This model was Ace Tone’s early-’70s flagship amp, with about 100 watts on tap, and came in several cabinet configurations—all as heavy as they sounded. One quirk: a built-in VU meter to monitor overloading.
Ace Tone Solid Ace 10There was a time when I once avoided solid-state amps at all costs, and it had to do with an old ’80s Peavey amp I used to own. I can’t remember the exact model anymore, but that amp sounded so sterile and lifeless that it scarred me for a few years. That injury lasted until I started trying out early solid-state amps from the ’60s and ’70s. There is something about early solid-state amps that sounds more organic and natural than newer amps of the same ilk. It’s hard to pin down, but one listen to some of the old Ace Tone amps and you’ll dig.

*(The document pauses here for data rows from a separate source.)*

Estimates, from a fitted model

# ML-estimated thermal conductivity [W/(m K)]; ML-estimated maximum zone-centre phonon frequency [cm⁻¹]; ML-estimated mean atomic volume [Å³ per atom]; ML-estimated bulk modulus [gigapascals]; ML-estimated formation energy [eV/atom]
Li$_{2}$Sr$_{3}$Sb$_{2}$S$_{7}$ | 0.93 390 24.1 37.9 -1.47
TmNaSe$_{2}$ | 2.85 192 24.9 42.9 -1.91
Mg$_{4}$SiH$_{12}$P$_{4}$O$_{22}$ | 1.90 3091 9.25 57 -2.16
Ga$_{2}$AlTa$_{2}$P$_{3}$O$_{17}$ | 3.31 1223 13.35 72 -2.71
Bi$_{2}$Se$_{2.79}$S$_{0.21}$ | 0.76 203 28.1 40.2 -0.29
MnGdSeO [No. 129] | 2.68 454 18.39 75 -2.24
YbBe2N2 [P-3m1] | 13.2 847 9.73 160 -1.35
FeAg$_{3}$P$_{7}$ | 1.93 480 17.11 88 -0.16
NbPr$_{3}$O$_{7}$ | 0.93 800 14.50 120 -3.53
TaTiSb | 10.5 268 19.08 133 -0.45
La2C2O7 | 2.15 1526 12.77 90 -2.81
Li$_{0.99}$Cu$_{0.01}$GaS$_{2}$ | 7.7 409 19.86 52 -1.23
KMn2SbTe4 | 0.96 196 31.4 25.8 -0.51
Al$_{3}$Nb$_{3}$Tm$_{2}$O$_{15}$ | 1.98 904 11.15 177 -3.34
ZnGe | 28.5 229 18.66 66 0.01
CuGa$_{0.11}$In$_{0.89}$Se$_{2}$ | 3.72 229 24.0 57 -0.52
BaH$_{4}$SO$_{6}$ | 1.08 2941 11.44 33.7 -1.75
FeErS | 3.04 338 17.26 102 -1.23
SbAg$_{3}$Se$_{9}$Bi$_{4}$ | 0.446 168 25.9 52 -0.29
Ga$_{2}$SbN | 8.7 593 18.59 91 -0.24
PdCl$_{4}$ [No. 19] | 3.12 433 24.4 14.5 -0.41
TiHgSe3 | 0.64 308 23.9 39.0 -0.80
CuFe$_{2}$S$_{3}$I | 3.31 409 21.1 40.0 -0.48
CaH$_{2}$Se$_{2}$ [No. 164] | 4.23 2615 20.6 20.4 -0.93
Ca0.22Mg0.78O [Fm-3m] | 12.2 547 10.39 144 -3.13
Eu$_{2}$Si$_{2}$O$_{7}$ | 4.99 979 12.97 129 -3.37
Ir$_{3}$Te$_{4}$Br | 3.86 212 24.1 54 -0.30
Bi$_{0.3}$Sb$_{0.7}$CrS$_{3}$ | 1.01 368 20.2 48.1 -0.60
PTe$_{4}$Ag$_{3}$ [No. 121] | 0.52 321 28.9 36.8 -0.04
Hf$_{3}$Ba$_{9}$Ge$_{2}$Se$_{19}$ | 0.52 279 29.6 39.3 -1.79
Li3SbSe4 | 2.07 369 24.3 26.9 -0.86
BeAl$_{1.9}$Cr$_{0.1}$O$_{4}$ | 18.5 917 8.36 232 -3.36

I’ve always known the Ace Tone name from old fuzz boxes, like the awesome FM-2 Fuzz Master, but I never really knew much about Ace Tone amps. It turns out that Ace Tone was started in the early ’60s as a maker of electronic musical instruments such as organs, effects, and drum machines. The mastermind behind the company was Ikutaro Kakehashi, and his designs were innovative and original. Eventually Kakehashi left his Ace Tone company in the early ’70s to start the more famous Roland Corporation.

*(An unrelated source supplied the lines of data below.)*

Values estimated by a neural network for materials that may not exist (not calculations).

| compound | symmetry | method | unscreened plasma energy of free electrons [eV] |
|---|---|---|---|
| La2In6AuB | I4mm, no. 107 | ML-DFT-r2SCAN | 2.8 |
| LaZrAs2 | R-3m | ML-DFT-r2SCAN | 4.3 |
| Ca2PtAu | Amm2, no. 38 | ML-DFT-r2SCAN | 4.4 |
| LaTmTe2 | R-3m, no. 166 | ML-r2SCAN+rVV10 | 5.1 |
| Fe2Co12P7 | P-6, no. 174 | ML-DFT-r2SCAN | 1.6 |
| AlTa2 | I4/mmm, no. 139 | ML-DFT-r2SCAN | 4.6 |
| SrPt4Si2 | Cmmm, no. 65 | ML-DFT-r2SCAN | 4.4 |
| Ir2AuGa4 | R-3m, no. 166 | ML-DFT-r2SCAN | 5.8 |
| MgRh5Bi3 | P63/mcm, no. 193 | ML-DFT-r2SCAN | 2.9 |
| W2CoPd | P4/mmm, no. 123 | ML-DFT-r2SCAN | 5.1 |
| Sc4Ag3Ga | P4/mmm, no. 123 | ML-DFT-r2SCAN | 4.1 |
| Ga6FeAl2 | P-62m, no. 189 | ML-DFT-r2SCAN | 5.0 |
| Co4Ta | I4/m, no. 87 | ML-DFT-r2SCAN | 4.2 |
| Sc20InCo7Ag4 | I4/mcm, no. 140 | ML-DFT-r2SCAN | 1.5 |
| Zr3Ir8Bi | R3m | ML-DFT-r2SCAN | 2.5 |
| HfAlW2 | F-43m, no. 216 | ML-DFT-r2SCAN | 4.5 |
| La2Pd3ZnBi4 | P-4m2 | ML-DFT-r2SCAN | 3.2 |
| Ti4BC2 | Cmcm, no. 63 | ML-DFT-r2SCAN | 2.9 |
| Fe3Co2Ir3 | R-3m, no. 166 | ML-DFT-r2SCAN | 5.3 |
| Hf2V2Si3 | C2/m | ML-DFT-r2SCAN | 2.3 |
| ZrNb4HgIr5Pd | Pmmm, no. 47 | ML-DFT-r2SCAN | 4.1 |
| CaNa3Ru2 | P4/mmm, no. 123 | ML-DFT-r2SCAN | 4.0 |
| Nb5GaGe3 | P63/mcm | ML-DFT-r2SCAN | 3.0 |
| La2AgAl2 | C2/m, no. 12 | ML-DFT-r2SCAN | 2.4 |
| YZr6AlZn2Pd8 | P1, no. 1 | ML-DFT-r2SCAN | 2.3 |
| Zr2AgIn | P4/mmm, no. 123 | ML-DFT-r2SCAN | 4.5 |
| CaMg6Zn6 | P6/mmm, no. 191 | ML-DFT-r2SCAN | 5.3 |
| Sr2Au3In5 | Pmm2 | ML-DFT-r2SCAN | 4.5 |
| Ba2PtSb2 | C2/m, no. 12 | ML-r2SCAN+rVV10 | 2.2 |
| Hf6CuZn5 | Immm, no. 71 | ML-DFT-r2SCAN | 2.9 |
| Hf6RhSc | I4/mmm, no. 139 | ML-DFT-r2SCAN | 3.3 |
| SiPd2Ir2 | Pmmn, no. 59 | ML-DFT-r2SCAN | 4.3 |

The Solid Ace 10 was the company’s flagship amp in 1971 and could be purchased with a number of different cabinet configurations. The head alone cost $420 new and ran a whopping $1,200 with twin-column speaker cabinets housing four 15" speakers. These are 2-channel amps full of “red-blooded” tone (per the catalog) and had enough power for “3 acres of auditorium.” Gotta love vintage ad hype!

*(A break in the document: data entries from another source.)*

Estimates, from a fitted model

# ML-estimated optical dielectric constant; ML-estimated volume per atom [Å^3]
lithium europium arsenide (LiEuAs) (Pnma, #62): 10 23
Co2O3 (R-3c): 9 8.8
neodymium hafnium oxide (NdHfO$_{3}$): 4.6 13.5
MnBi$_{0.2}$Sb$_{1.8}$Te$_{4}$: 30 30
hafnium yttrium oxide (Hf$_{0.4}$Y$_{0.6}$O$_{1.9}$): 4.0 12.9
Sr$_{5}$Ta$_{2}$Si$_{15}$O$_{21}$: 4.6 14.9
Ba3MnNb8O24: 5.1 13.2
hafnium yttrium oxide (Hf$_{0.9}$Y$_{0.1}$O$_{1.9}$): 4.4 11.6
scandium nickel oxide (Sc$_{2}$NiO$_{4}$): 4.1 11.3
sodium lithium cobalt oxide (Na$_{0.63}$Li$_{0.07}$CoO$_{2}$): 5.0 10.6
Al$_{0.64}$Sn$_{0.026}$In$_{0.104}$Ga$_{0.23}$C (P6$_{3}$mc, #186): 7.1 12.1
Sr2V2Cr7SbO19: 5.2 10.9
Dy$_{3}$Sc$_{3}$Nb$_{3}$GaO$_{18}$: 4.5 12.0
calcium manganese tin oxide (CaMn$_{3}$Sn$_{4}$O$_{12}$): 4.1 11.8
Pb0.11Sn0.89Te: 45 32
Mg2Al12Ba2O22: 2.7 12.7
dysprosium copper oxide (Dy$_{2}$CuO$_{4}$): 5.8 12.4
Si$_{0.9}$Pb$_{0.1}$O$_{2}$: 2.6 12.9
magnesium tantalum lead oxide (MgTa$_{2}$Pb$_{3}$O$_{9}$) (Pm$\bar{3}$m, #221): 5.7 13.3
BeSiP2: 9 16.5
neodymium chromium oxide (NdCr$_{3}$O$_{6}$): 5.0 10.9
Ba$_{2}$MnS$_{2.92}$O$_{0.08}$: 4.9 27
rubidium zinc chloride (RbZnCl$_{3}$) (Pm$\bar{3}$m, #221): 3.0 25
CuBr$_{0.8}$P$_{0.2}$: 5.4 21
Si$_{0.96}$Ge$_{0.04}$S$_{2}$: 4.4 24
sodium vanadium fluoride (NaVF$_{3}$) (Pm$\bar{3}$m, #221): 2.1 12.3
strontium magnesium molybdenum oxide (SrMgMo$_{3}$O$_{8}$): 5.7 11.8
Cd0.4Ni0.6F2: 2.3 12.1
europium lanthanum neodymium oxide (Eu$_{0.03}$La$_{0.97}$NdO$_{3}$): 4.3 16.1
K$_{6}$Sm$_{2}$Te$_{3}$Se$_{3}$: 4.5 36
LiSbS3: 6.7 22
Y$_{2}$Se$_{2}$Te: 7.2 30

Similar to the mid-’60s Teisco amps, Ace Tone amp heads could be ordered with any number of speaker cabinets. This one came with a 2x15 cabinet that weighs close to 100 pounds. It’s a true widow-maker! Now with all this power—something like 100 watts—on tap, there is a curious, yet cool VU meter to warn of overloading. But if you somehow manage to overload this amp, then you probably deserve a trophy. The two 15" Japanese Gold Bond speakers feature a cool golden cap cover, à la JBL speakers. The stock speakers feature alnico 5 magnets and sound superb. This amp takes pedals very well and, as expected, this Ace will rattle the house even at lower volumes.